The first line above gives us a huge clue what’s going on. The code is essentially as follows.

var f func() int = &struct {
    F uintptr
    R integer
} {
    F: integer.v-fm,
    R: one,
}

Note the function used isn’t integer.v, it is integer.v-fm. We can use Godbolt again to see that this is an autogenerated wrapper around integer.v which loads the integer receiver (one) from this struct and sets up a proper call to one.v(). I’ve pulled out the key part below. It pulls the receiver value from 8(DX) (8 bytes offset from the value of the DX register which we mentioned being set up above), puts it in AX and calls integer.v. (Go now has a register calling convention, and the receiver on a method call is placed in AX)

        MOVQ    8(DX), AX
        PCDATA  $1, $0
        CALL    "".integer.v(SB)
        MOVQ    8(SP), BP
        ADDQ    $16, SP
        RET

And finally

Finally we have our conclusions. In Go as it is presently…

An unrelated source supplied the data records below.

PET-OMAD-S (machine-learned potential) predicts that ordered Ga0.75Al0.25N(11-20) in P3m1, #156 (d_slab = 6.4 Å) has a surface energy σ of 1.92 J/m².
SevenNet-l3i5+D3(BJ) (machine-learned potential) predicts that ordered In0.25Ga0.75As(010) in Cm, #8 (d_slab = 6.1 Å) has a surface energy σ of 0.71 J/m².
LDA predicts that MnZn(110) in Pm-3m, #221 (d_slab = 12.7 Å) (remark: not the ground state) has a surface energy σ of 2.60 J/m².
PET-OMat-S (machine-learned potential) predicts that GaAlNAs(11-20) in P3m1, #156 (d_slab = 5.3 Å) has a surface energy σ of 0.30 J/m².
revTPSS predicts that tetragonal zirconium oxide(100) (d_slab = 9.1 Å) (remark: doubtful: it includes the strain energy of another functional's geometry) has a surface energy σ of 1.47 J/m². In experiments on ZrO2 (tetragonal, P42/nmc), the mean surface energy is 0.9 J/m² (powder, nanostructure, surface enthalpy, nanocrystalline, area from XRD crystallite size, oxide melt solution calorimetry).
PBE gives hcp nickel(10-10) (d_slab = 4.3 Å) a surface energy σ of 1.97 J/m². As measured, Ni (Fm-3m) has a mean surface energy of 2.28 J/m².
r²SCAN predicts that Al2Cu(001) in P2/m, #10 (d_slab = 19.7 Å) (remark: doubtful: it includes the strain energy of another functional's geometry) has a surface energy σ of 0.99 J/m².
EAM (force field) gives TaW3Mo(010) in Fmm2, #42 (d_slab = 6.7 Å) a surface energy σ of 2.37 J/m².
r²SCAN gives h-TiAl2(100) (d_slab = 11.8 Å) (remark: doubtful: it includes the strain energy of another functional's geometry) a surface energy σ of 1.90 J/m².
WC gives the (110) surface plane of tetrataenite (FeNi) (d_slab = 8.7 Å) (remark: doubtful: it includes the strain energy of another functional's geometry) a surface energy σ of 2.75 J/m².
PBEsol predicts that Ge2SiC(11-20) in P3m1, #156 (d_slab = 3.5 Å) has a surface energy σ of 0.68 J/m².
PBEsol+D3(BJ) gives the (010) surface of LiBC5 in Amm2 (3.8 Å film) (remark: doubtful: it includes the strain energy of another functional's geometry) a surface energy σ of 4.14 J/m².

  1. Function variables are pointers
  2. They point to small structs
  3. Those structs contain either
    1. just the pointer to the function code for simple functions
    2. or to pointers to autogenerated wrapper functions and receivers &/or function parameters in the case of method calls and closures.

And why can’t you compare them? I expect it was just too hard to agree to a convention about which pointers would be considered equal when there are closures and method calls and function wrappers around.